Volume 18: Chapter One—Lion’s Roar

Chapter Summary

Illustration courtesy of Seikyo Press.

On September 8, 1973, The Human Revolution film, based on Shin’ichi Yamamoto’s novel, opened at the Yurakuza Theater in Tokyo and later nationwide. The film, acted and produced by noted individuals in the film industry, played to record audiences.

The project took shape in response to a request by a well-known producer who was deeply moved by the novel. During its production, Shin’ichi visited the movie set to meet with and express his heartfelt appreciation to the actors and staff. Later, in 1976, a sequel was released, which was also well received.

With the freedom of speech incident in 1970—a controversy that arose when the Soka Gakkai defended itself against libelous accusations—there was a growing tendency among some of the Seikyo Shimbun reporters to be easily swayed by public opinion and neglect their faith. The essence of the problem was their loss of conviction in faith.

Shin’ichi frequently visited the Seikyo Shimbun offices to talk with the reporters and staff. He advised them on how to write articles, as well as the attitude one should have toward daily life. Most of all, he wanted them to understand the spirit of staff to dedicate themselves to their mission for kosen-rufu and to continue polishing their mind of faith.

On May 3, 1973, he attended a nationwide Seikyo Shimbun correspondents meeting. There he proposed five guiding principles for the paper, one of them being “to forever stand on the side of people everywhere” (The New Human Revolution, vol. 18, p. 54). Shin’ichi made concrete efforts to construct a towering castle of the written word from which the lion’s roar of justice would reverberate throughout society.

Unforgettable Scene

Illustration courtesy of Seikyo Press.

Appreciation for the Seikyo Shimbun Deliverers

From the fall of 1972, Shin’ichi Yamamoto began frequently visiting and eventually working out of the Seikyo Shimbun office, directly training and fostering the reporters and staff. With high expectations for their growth, he looked for every opportunity to inspire and encourage them.
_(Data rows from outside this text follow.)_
formula; space group; case; method; result; experimental value
Ni2Pt7Zn7Ga2; Cmmm; -; r2SCAN; "density 13.97 g/cm³; energy above competing phases 22 meV/atom; cohesive energy 4.17 eV/atom; states at Fermi level 0.21 per eV per atom"; -
Sc2Te3; C2/m; no spin; r²SCAN+rVV10; "density 5.28 g/cm³; cohesive energy 4.59 eV/atom"; Sc2Te3 (phase not stated): density = 5.29 g/cm³, cohesive energy = 4.38 eV per atom (heats of formation)
InCdNi3S2; R-3m; -; r²SCANh; "density 6.93 g/cm³; energy above competing phases 13 meV/atom"; -
Heusler SnFeRu2; -; -; r2SCAN; "density 10.58 g/cm³; energy above competing phases -41 meV/atom; cohesive energy 5.23 eV/atom; states at Fermi level 0.47 per eV per atom"; -
TiPbI6; P-3m1; -; r2SCAN; "density 4.27 g/cm³; energy above competing phases 8 meV/atom; cohesive energy 2.71 eV/atom"; -
Sc4Fe3Co5; P-6m2; -; r2SCAN; "density 6.27 g/cm³; energy above competing phases 31 meV/atom; cohesive energy 4.72 eV/atom; states at Fermi level 0.75 per eV per atom"; -
Al2ZnIr; Fm-3m; -; r²SCAN+rVV10; "density 9.38 g/cm³; energy above competing phases 180 meV/atom; cohesive energy 4.65 eV/atom; states at Fermi level 0.26 per eV per atom"; -
TiO2; Pnnm; -; r2SCAN; "density 3.79 g/cm³; energy above competing phases 101 meV/atom; cohesive energy 6.68 eV/atom"; TiO2 (phase not stated): density = 4.26 g/cm³, cohesive energy = 1913 kJ/mol, or 6.609 eV per atom (standard enthalpy of atomisation at 298 K)
MgCu5Ba6Li5Ge4Si2S24; P1; -; r2SCAN; "density 3.60 g/cm³; energy above competing phases 30 meV/atom; cohesive energy 4.19 eV/atom"; -
Hg32Be7RhSe40; P-4; -; r²SCAN+rVV10; "density 7.72 g/cm³; energy above competing phases 55 meV/atom; cohesive energy 2.39 eV/atom; states at Fermi level 0.01 per eV per atom"; -
SnZnF6; R-3; -; r²SCAN+rVV10; "density 4.89 g/cm³; energy above competing phases -73 meV/atom; cohesive energy 4.03 eV/atom"; -
CaSi4O9; C2/m; -; r2SCAN; "density 2.70 g/cm³; cohesive energy 6.33 eV/atom"; -
(N2O)(PF5)7; P3m1; -; r²SCAN+rVV10; "density 2.59 g/cm³; energy above competing phases 21 meV/atom; cohesive energy 4.15 eV/atom"; -
ordered BeSn0.5Si0.5As2; I-4; -; r2SCAN; "density 4.68 g/cm³; energy above competing phases 14 meV/atom; cohesive energy 3.62 eV/atom"; -
Hf23Sn12; P-62m; no spin; r2SCAN; "density 12.09 g/cm³; cohesive energy 5.60 eV/atom; states at Fermi level 0.572 per eV per atom"; -
Ag3LuO6; P3121; -; r2SCAN; "density 7.48 g/cm³; energy above competing phases 56 meV/atom; cohesive energy 4.01 eV/atom"; -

Shin’ichi’s next gift to the paper was a bronze of a newsboy. The statue, about four feet in height, depicted a young boy carrying a roll of papers under his arm. Created by the renowned Japanese sculptor Ikuhisa Koganemaru, it had been exhibited with the title “Uncrowned Hero” in the second Soka Gakkai-sponsored “Third Civilization Exhibition.”

Shin’ichi explained his decision for this gift: “The newspaper deliverers are the paper’s true strength behind the scenes. When it rains, they become drenched, and when it snows, they shiver with cold, but day after day, they get up in the early morning hours to deliver the paper. The Seikyo Shimbun is what it is because of their steadfast, unflagging efforts. I wish to offer them my highest praise, and that is why I would like this bronze to be kept here at the newspaper offices.”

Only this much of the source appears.